One CAN weld with sterling filler wire, but getting good
welds is hard to do. Peter-- When and why would you weld silver,
rather than solder it? Is this distinct from fusing? Thanks for the
clarification,
Noel, I was referriing to the use of a laser welder. Laser welders
are capable of joins in pieces which cannot be conventionally
soldered, due to heat sensativity, since the overall piece need not
become all that warm, even though the weld area itself is hot enough
to fuse metal. It doesn’t do quite the same type of joint as
conventional soldering, since the laser is “line of sight”, and
penetrates only so far into the surface, while solder can flow along
a well fitted capillary seam to areas you cannot see.
In laser welding, just as with electric arc or other oxy/acteylene
welding on steel, etc, one usually needs to add additional metal to
the joint, and this is usually done by using, as a miniature version
of a welding rod, very fine (.25-.30 mm, or thereabouts) wire of the
metal being welded. The laser then not only melts the joint area of
the pieces being joined, but also a bit of the wire, with each pulse,
so that you build up, with successive passes, a weld bead, and can
build up the joint area above the original surface if you want, or at
least, to a level full join, just like a solder fillet, if you like.
My comment was that using sterling silver or filler wire can be
difficult, since welding sterling silver or fine silver takes rather
high power levels with the laser, and also, especially with lasers
that don’t offer pulse shaping, it can be sometimes difficult to weld
silver without getting cracking of the welds, since a laser weld bead
is often highly stressed and work hardened metal as it first comes
out of the laser. The use of a different, lower metal alloy, like
silver solder, as the filler wire, helps to solve these problems.
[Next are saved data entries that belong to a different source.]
{"formula": "trigonal Sr2CaO3", "sg": "No. 164", "case": "ε_biax = +1% in the (0001) plane", "xc": "PET-OMat-S (machine-learned potential)", "elastic strain energy [meV atom⁻¹]": 1.876, "mean biaxial stress (tension positive) [GPa]": 1.812}
{"formula": "hexagonal Hf2Sn", "sg": "No. 194", "xc": "PBEsol", "lowest Γ-point phonon frequency excluding acoustic modes (imaginary reported as negative) [1/cm]": 51.63, "ab-plane electron-phonon resistivity at 300 K [μΩ-cm]": 60.52, "c-axis resistivity due to electron-phonon scattering at 300 K [μΩ-cm]": 21.32, "electron-phonon interaction constant lambda": 0.235, "electron mean free path (EMFP) at 300 K [nm]": 8.948}
{"formula": "L10 PdCu", "xc": "TPSS", "density of states within about 0.2 eV of the Fermi energy [states/eV per atom]": 0.931, "mean Fermi velocity ⟨vF⟩ [10⁵ m/s]": 3.115}
{"formula": "trigonal SrCaCu2Ga2", "sg": "No. 164", "xc": "vdW-DF3-opt1", "formation energy [eV atom⁻¹]": -0.34}
{"formula": "Zn2SSe", "sg": "P3m1", "xc": "PBEsol", "energy relative to the R3m phase [meV atom⁻¹]": 3.29}
{"formula": "rhombohedral ordered InAs0.4P0.6", "sg": "No. 160", "xc": "PET-MAD-S 1.6 (machine-learned potential)", "shear modulus (VRH average) [GPa]": 27.32, "Hill Young's modulus EH [GPa]": 71.35, "c11 [GPa]": 103.9, "c12 [GPa]": 42.87, "c13 [GPa]": 36.07, "c33 [GPa]": 112.6}
{"formula": "tetragonal AlPS4", "sg": "No. 82", "xc": "LDA", "remark": "doubtful: it includes the strain energy of another functional's geometry", "formation energy [eV atom⁻¹]": -0.67}
{"formula": "tetragonal Zn3S2Te", "sg": "No. 119", "case": "ε_biax = +2.4% in the (001) plane", "xc": "LDA", "theoretical bandgap [eV]": 1.25}
{"formula": "tetragonal KNaZnTe2", "sg": "No. 119", "xc": "GW (G0W0@r2SCAN)", "theoretical bandgap [eV]": 2.22}
{"formula": "tetragonal WRu2Ni", "sg": "No. 123", "case": "under uniaxial strain of -1% in the [001] direction", "xc": "PBEsol", "density of states within about 0.2 eV of the Fermi energy [states/eV per atom]": 0.584, "mean Fermi velocity ⟨vF⟩ [10⁵ m/s]": 4.619, "elastic strain energy [meV atom⁻¹]": 1.014, "uniaxial stress (tension positive) [GPa]": -2.479}
{"formula": "rhombohedral GdYIr3Ga", "sg": "No. 160", "xc": "PBEsol", "formation energy [eV atom⁻¹]": -0.81}
{"formula": "TaSe2F", "sg": "Imma", "xc": "SevenNet-0 (machine-learned potential)", "atomic volume [Å^3/atom]": 26.3}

The question of when you’d torch fuse silver, vs torch soldering it,
simply depends on what you’re doing, and whether you can tolerate
solder, with it’s lower melting point and sometimes color
differences, in your seams. The question of whether to laser weld a
joint, vs soldering it, isn’t just related to silver, but to all the
jewelery metals. Laser welders do some things much better than torch
soldering, such as highly pinpoint joints that don’t disturb
neighboring metal, the ability to actually build up the metal with
weld beads, rather than jost join two pieces, and the ability to
control the heat damage that can occur with soldering (including, if
you don’t want it, annealing.) Since first getting a laser to use at
work, I’ve become totally hooked on these machines, to the point of
buying one for the personal shop too (an old beat up and therefor
cheaper one, to be sure, but i still spent/borrowed more to buy the
old laser than i did for my much newer (though also used) Corolla…
Nevertheless, lasers have their drawbacks. For one thing, despite
the precision, sometimes the joint is actually not as clean. Solder,
done well, can be an almost invisible capilary join. Laser welds can
be small, but they do have width, and the deeper penetration you need
into the metal, the wider and more disruptive the weld can get. So
though laser welds can avoid solder discoloration, and can avoid
joints coming apart with subsequent heating, or things like that,
sometimes they need more clean up than a solder joint does. And,
joining larger pieces of metal, can mean several overlaid passes
with the laser to get a fully filled joint, often having to then
repeat the process on the other side of the joint too. Though the
laser is very fast on a per pulse basis, it often takes a whole lot of
pulses to actually complete a joint, and sometimes, by the time you’re
done, you’ve spent considerably more time laser welding a joint than
it would have taken to flux the thing and flow some solder in with a
torch.
I often use, in building pieces, both soldering and laser welding,
rather than just one or the other. Often, I’ll use the laser to
discretely tack pieces in position for subsequent soldering. That
solves all the juggling around and third hands and other tricks to
try and hold pieces in position for soldering, while still giving me
the clean capillary joints of a solder seam where I want them.
Saves me a LOT of time… And in places where I can use a pure
laser weld, I then have a clean joint of all the same metal, no real
seam line or visible joint once the weld is cleaned up, especially if
I’ve then annealed or stress relieve the weld so it’s the same
hardness as the surrounding metal. Such weld joints can often be
considerably stronger than a soldered joint as well, especially in
those cases where, were you to have soldered it, you’d have had to
use a medium or easy grade of solder. Even when welding silver
with a solder based filler wire, the joint can be considerably
stronger than a normal solder seam would be.